**Requirement**. List, in order of appearance, the times in milliseconds given in the "pong from macmini" lines of the forum post below about a Fortigate firewall.

Fortigate firewall odd behaviour when connecting direct

I have a machine called “macmini” that has subnet & exit node enabled. macmini sits in the office behind a fortigate router.

I have a home machine called t14, and I have --accept-routes enabled

When I first set it up, it works perfectly and it seems to go through lhr relay. But after a while it switch to direct connect and then the connection doesn’t work. Running tailscale ping from t14 shows:

pong from macmini ( via DERP(lhr) in 27ms
pong from macmini ( via DERP(lhr) in 126ms
pong from macmini ( via DERP(lhr) in 12ms
pong from macmini ( via DERP(lhr) in 276ms
pong from macmini ( via in 20ms

after it’s connected via our office public ip, tailscale ping returns ok, but ssh or any other connection just won’t work.

our office uses a Fortigate router. the default policy is allow all outgoing: (first line)

I thought this should be enough after reading the “How NAT traversal works”: How NAT traversal works · Tailscale

I tried adding the allow incoming UDP 41641 on the router, then restart tailscaled, then direct connection starting to work. see second line in the above image

Question: is this what I’m supposed to do? Surely fortigate is the stateful firewall that’ll be able to allow outgoing to remember incoming?

And how did tailscale decide to go for direct connection instead of lhr relay? Obviously the relay works but direct doesn’t?

**Supplied records**.
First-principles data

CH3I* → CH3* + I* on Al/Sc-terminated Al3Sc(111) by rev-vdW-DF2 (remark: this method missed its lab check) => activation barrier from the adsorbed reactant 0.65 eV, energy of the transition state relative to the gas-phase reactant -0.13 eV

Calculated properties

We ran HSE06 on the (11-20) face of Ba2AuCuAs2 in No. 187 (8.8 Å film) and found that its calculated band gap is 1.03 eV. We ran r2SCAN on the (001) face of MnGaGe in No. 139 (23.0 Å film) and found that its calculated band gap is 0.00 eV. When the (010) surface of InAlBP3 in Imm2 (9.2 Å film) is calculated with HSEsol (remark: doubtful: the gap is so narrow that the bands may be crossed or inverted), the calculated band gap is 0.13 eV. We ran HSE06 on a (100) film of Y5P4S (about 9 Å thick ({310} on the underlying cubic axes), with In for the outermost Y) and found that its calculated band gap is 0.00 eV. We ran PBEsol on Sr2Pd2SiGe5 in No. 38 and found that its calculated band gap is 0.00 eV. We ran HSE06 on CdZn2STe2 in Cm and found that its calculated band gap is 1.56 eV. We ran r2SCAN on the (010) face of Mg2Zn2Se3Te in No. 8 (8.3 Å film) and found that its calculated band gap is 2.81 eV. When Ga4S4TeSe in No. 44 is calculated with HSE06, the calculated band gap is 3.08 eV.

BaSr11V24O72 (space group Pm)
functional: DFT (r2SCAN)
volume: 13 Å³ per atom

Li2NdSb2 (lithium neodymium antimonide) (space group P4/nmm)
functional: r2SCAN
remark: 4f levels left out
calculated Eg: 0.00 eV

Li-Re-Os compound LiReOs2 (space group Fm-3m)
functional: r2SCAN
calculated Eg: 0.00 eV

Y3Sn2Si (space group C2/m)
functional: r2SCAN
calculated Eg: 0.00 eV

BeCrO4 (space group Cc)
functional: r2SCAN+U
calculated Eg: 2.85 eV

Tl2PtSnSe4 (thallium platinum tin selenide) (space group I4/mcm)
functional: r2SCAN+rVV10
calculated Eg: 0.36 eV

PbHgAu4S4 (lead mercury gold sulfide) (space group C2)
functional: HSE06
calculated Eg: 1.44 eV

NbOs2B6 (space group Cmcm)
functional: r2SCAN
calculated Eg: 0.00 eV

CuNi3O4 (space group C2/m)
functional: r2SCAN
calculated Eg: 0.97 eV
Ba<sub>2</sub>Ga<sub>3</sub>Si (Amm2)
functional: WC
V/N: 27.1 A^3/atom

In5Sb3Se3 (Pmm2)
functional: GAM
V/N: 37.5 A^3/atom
==
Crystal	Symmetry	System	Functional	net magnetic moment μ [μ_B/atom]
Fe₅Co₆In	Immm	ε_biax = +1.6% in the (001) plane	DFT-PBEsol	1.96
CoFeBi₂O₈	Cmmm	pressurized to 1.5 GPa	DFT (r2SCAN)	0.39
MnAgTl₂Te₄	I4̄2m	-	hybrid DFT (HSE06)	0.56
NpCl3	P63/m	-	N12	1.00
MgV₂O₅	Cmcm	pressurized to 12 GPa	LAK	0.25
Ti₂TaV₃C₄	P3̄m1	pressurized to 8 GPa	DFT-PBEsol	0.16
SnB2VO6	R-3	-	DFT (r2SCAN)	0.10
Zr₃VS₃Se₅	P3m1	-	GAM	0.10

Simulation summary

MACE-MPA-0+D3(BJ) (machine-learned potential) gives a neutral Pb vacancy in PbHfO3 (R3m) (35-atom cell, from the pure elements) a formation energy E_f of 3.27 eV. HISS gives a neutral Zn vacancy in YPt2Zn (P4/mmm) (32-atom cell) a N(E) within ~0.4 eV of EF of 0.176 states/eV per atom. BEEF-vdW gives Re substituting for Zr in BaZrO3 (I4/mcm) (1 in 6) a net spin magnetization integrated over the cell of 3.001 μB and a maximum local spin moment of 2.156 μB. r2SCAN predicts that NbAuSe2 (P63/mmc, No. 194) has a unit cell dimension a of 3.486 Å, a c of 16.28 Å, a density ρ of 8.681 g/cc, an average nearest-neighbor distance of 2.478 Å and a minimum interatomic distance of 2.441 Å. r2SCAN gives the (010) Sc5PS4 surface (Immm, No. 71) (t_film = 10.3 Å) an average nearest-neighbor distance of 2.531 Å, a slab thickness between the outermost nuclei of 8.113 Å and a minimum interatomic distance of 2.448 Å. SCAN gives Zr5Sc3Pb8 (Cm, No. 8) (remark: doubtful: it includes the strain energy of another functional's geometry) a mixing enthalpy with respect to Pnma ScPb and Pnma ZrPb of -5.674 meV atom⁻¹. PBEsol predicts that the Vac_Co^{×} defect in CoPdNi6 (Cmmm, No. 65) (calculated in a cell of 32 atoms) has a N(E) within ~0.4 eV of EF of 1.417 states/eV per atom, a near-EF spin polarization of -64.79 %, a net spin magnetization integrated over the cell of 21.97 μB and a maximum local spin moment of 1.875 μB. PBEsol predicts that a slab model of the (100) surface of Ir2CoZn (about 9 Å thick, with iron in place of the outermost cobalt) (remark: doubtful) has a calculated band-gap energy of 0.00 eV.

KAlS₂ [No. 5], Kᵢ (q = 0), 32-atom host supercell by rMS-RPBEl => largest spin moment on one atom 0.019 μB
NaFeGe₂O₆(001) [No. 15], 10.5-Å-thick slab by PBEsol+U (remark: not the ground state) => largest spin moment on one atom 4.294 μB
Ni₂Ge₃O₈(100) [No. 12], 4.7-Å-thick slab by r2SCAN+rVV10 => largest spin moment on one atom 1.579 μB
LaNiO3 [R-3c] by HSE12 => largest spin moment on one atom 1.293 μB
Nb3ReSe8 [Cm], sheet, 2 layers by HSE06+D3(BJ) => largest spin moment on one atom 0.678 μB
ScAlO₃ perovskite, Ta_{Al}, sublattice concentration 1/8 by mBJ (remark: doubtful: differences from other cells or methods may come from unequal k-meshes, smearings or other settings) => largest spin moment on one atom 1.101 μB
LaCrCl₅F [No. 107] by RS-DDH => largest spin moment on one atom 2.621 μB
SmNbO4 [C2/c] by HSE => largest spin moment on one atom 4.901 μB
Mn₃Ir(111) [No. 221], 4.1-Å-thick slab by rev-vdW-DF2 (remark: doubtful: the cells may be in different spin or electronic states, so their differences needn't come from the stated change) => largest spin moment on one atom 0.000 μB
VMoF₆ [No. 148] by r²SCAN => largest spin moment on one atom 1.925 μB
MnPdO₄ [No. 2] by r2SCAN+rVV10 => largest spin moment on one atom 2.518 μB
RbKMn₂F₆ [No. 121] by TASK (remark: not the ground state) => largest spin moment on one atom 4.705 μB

**Response to the task**.
- 27ms
- 126ms
- 12ms
- 276ms
- 20ms